Nuclear Structure Near The Drip Line Using Large γ-ray Detector Arrays

Abstract

Big Ge‐arrays like Euroball or Gasp have been built with the main purpose of studying high angular momentum phenomena in nuclei. When coupled with ancillary detectors they became also excellent instruments to explore the properties of very exotic nuclei far from β‐stability. A large fraction of the experiments has been therefore devoted to study both proton‐rich and neutron‐rich nuclei populated using stable beams provided by the Legnaro and Strasbourg accelerators. Nuclei lying close to the N=Z line are of particular interest being a laboratory where collective excitations as well as fundamental properties of the nuclear force can be tested, like isospin symmetry and isospin breaking terms, proton neutron pairing, dripline effects. Due to their special symmetry they allow to test nuclear models.

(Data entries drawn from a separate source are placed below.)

DFT results

crystal, space group, method, remark, energy relative to the composition-weighted average of BaSnF6 and SrSnF6 in their R-3m forms [meV per atom]
Ba1 F12 Sn2 Sr1, "R-3m, No. 166", DFT-PBEsol, doubtful: the cell and its end members may not have kept one structure, -0.184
| Compound | Space group | Functional | Fermi-level density of states [per eV per atom] |
|---|---|---|---|
| Ti2CoNi | P4/mmm, No. 123 | r²SCAN | 0.81 |
| Ta2NiPd9 | P4/mmm, No. 123 | r²SCAN | 0.32 |
| Au5In2Ge2 | C2/m, No. 12 | r²SCAN | 0.34 |
| Sr2PdCu4Ge3 | P-4m2, No. 115 | r²SCAN | 0.39 |
| Mg2NiRh | P4/mmm, No. 123 | r²SCAN | 0.38 |
| SrZnIn2 | Cmcm | r²SCAN | 0.32 |
| Ag2In4Sn | Cm | r²SCAN | 0.41 |
| Sr2Ag5Zn4 | Fmmm | r²SCAN | 0.36 |
| MnNiP | P21/m, No. 11 | r²SCAN | 0.38 |
| Ta2NbFe8Al | P3m1, No. 156 | r²SCAN | 0.67 |
| CaCu2ZnSi | Imm2, No. 44 | r²SCAN | 0.37 |
| NdNi4Cd | F-43m, No. 216 | r²SCAN | 0.46 |
| Fe2Ni9Sb | P4/mmm, No. 123 | r²SCAN | 0.55 |
| Rh2SiSb | Pmn21, No. 31 | r²SCAN | 0.21 |
| FrMn5Se8 | C2/m, No. 12 | r²SCAN | 0.50 |
| GdRhIn | P-62m, No. 189 | r²SCAN | 0.61 |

An example is the impact of nuclear physics calculations on the predictions of the standard model of the electro‐weak interaction which requires unitarity for the Cabibbo‐Kobayashi‐Maskawa (CKM) matrix. Available data suggest that the CKM matrix fails the unitarity test, pointing to physics beyond the standard model. Since such result depends on corrections for nuclear isospin mixing which must be calculated for heavy N=Z nuclei it is very important to test experimentally the model predictions. The isospin mixing probability can be determined using isospin forbidden γ transitions. If the charge symmetry of the nuclear force is exact, in the limit of long wavelengths, the E1 transition operator is purely isovector and therefore E1 transitions are forbidden in N=Z nuclei between states of equal isospin and have equal strength in mirror nuclei. Failure of this symmetry rule due to the isospin non conserving Coulomb interaction can be experimentally observed as an apparent “induced isoscalar term” through the presence of forbidden E1 transitions. An alternative method to test isospin symmetry is based on the investigation of the electromagnetic decay properties in mirror pairs. In such a case the determination of the isovector and isoscalar components of E1 transitions allow higher sensitivity compared to the determination of the transition probability of forbidden transitions in N=Z nuclei as a consequence of the interference between forbidden and allowed strengths.